Work item: The full data, repeated exactly, is the only answer needed.

Input for this task:
------------------------------
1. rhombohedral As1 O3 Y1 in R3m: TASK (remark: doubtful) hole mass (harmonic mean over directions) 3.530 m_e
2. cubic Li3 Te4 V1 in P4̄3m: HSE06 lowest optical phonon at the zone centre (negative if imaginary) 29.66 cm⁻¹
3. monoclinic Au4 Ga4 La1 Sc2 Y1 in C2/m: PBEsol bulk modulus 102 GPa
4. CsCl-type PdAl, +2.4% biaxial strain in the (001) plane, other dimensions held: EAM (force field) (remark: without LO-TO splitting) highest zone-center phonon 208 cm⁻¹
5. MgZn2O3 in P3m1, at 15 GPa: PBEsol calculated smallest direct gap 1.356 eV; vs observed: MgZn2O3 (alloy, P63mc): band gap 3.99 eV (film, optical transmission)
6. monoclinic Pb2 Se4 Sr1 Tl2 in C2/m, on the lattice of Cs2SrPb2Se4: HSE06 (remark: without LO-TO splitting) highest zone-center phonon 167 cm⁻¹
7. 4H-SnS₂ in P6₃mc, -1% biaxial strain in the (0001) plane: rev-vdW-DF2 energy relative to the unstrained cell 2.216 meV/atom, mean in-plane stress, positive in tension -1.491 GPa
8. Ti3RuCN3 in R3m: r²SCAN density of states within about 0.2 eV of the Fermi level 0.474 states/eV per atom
------------------------------
Task solution:
1. rhombohedral As1 O3 Y1 in R3m: TASK (remark: doubtful) hole mass (harmonic mean over directions) 3.530 m_e
2. cubic Li3 Te4 V1 in P4̄3m: HSE06 lowest optical phonon at the zone centre (negative if imaginary) 29.66 cm⁻¹
3. monoclinic Au4 Ga4 La1 Sc2 Y1 in C2/m: PBEsol bulk modulus 102 GPa
4. CsCl-type PdAl, +2.4% biaxial strain in the (001) plane, other dimensions held: EAM (force field) (remark: without LO-TO splitting) highest zone-center phonon 208 cm⁻¹
5. MgZn2O3 in P3m1, at 15 GPa: PBEsol calculated smallest direct gap 1.356 eV; vs observed: MgZn2O3 (alloy, P63mc): band gap 3.99 eV (film, optical transmission)
6. monoclinic Pb2 Se4 Sr1 Tl2 in C2/m, on the lattice of Cs2SrPb2Se4: HSE06 (remark: without LO-TO splitting) highest zone-center phonon 167 cm⁻¹
7. 4H-SnS₂ in P6₃mc, -1% biaxial strain in the (0001) plane: rev-vdW-DF2 energy relative to the unstrained cell 2.216 meV/atom, mean in-plane stress, positive in tension -1.491 GPa
8. Ti3RuCN3 in R3m: r²SCAN density of states within about 0.2 eV of the Fermi level 0.474 states/eV per atom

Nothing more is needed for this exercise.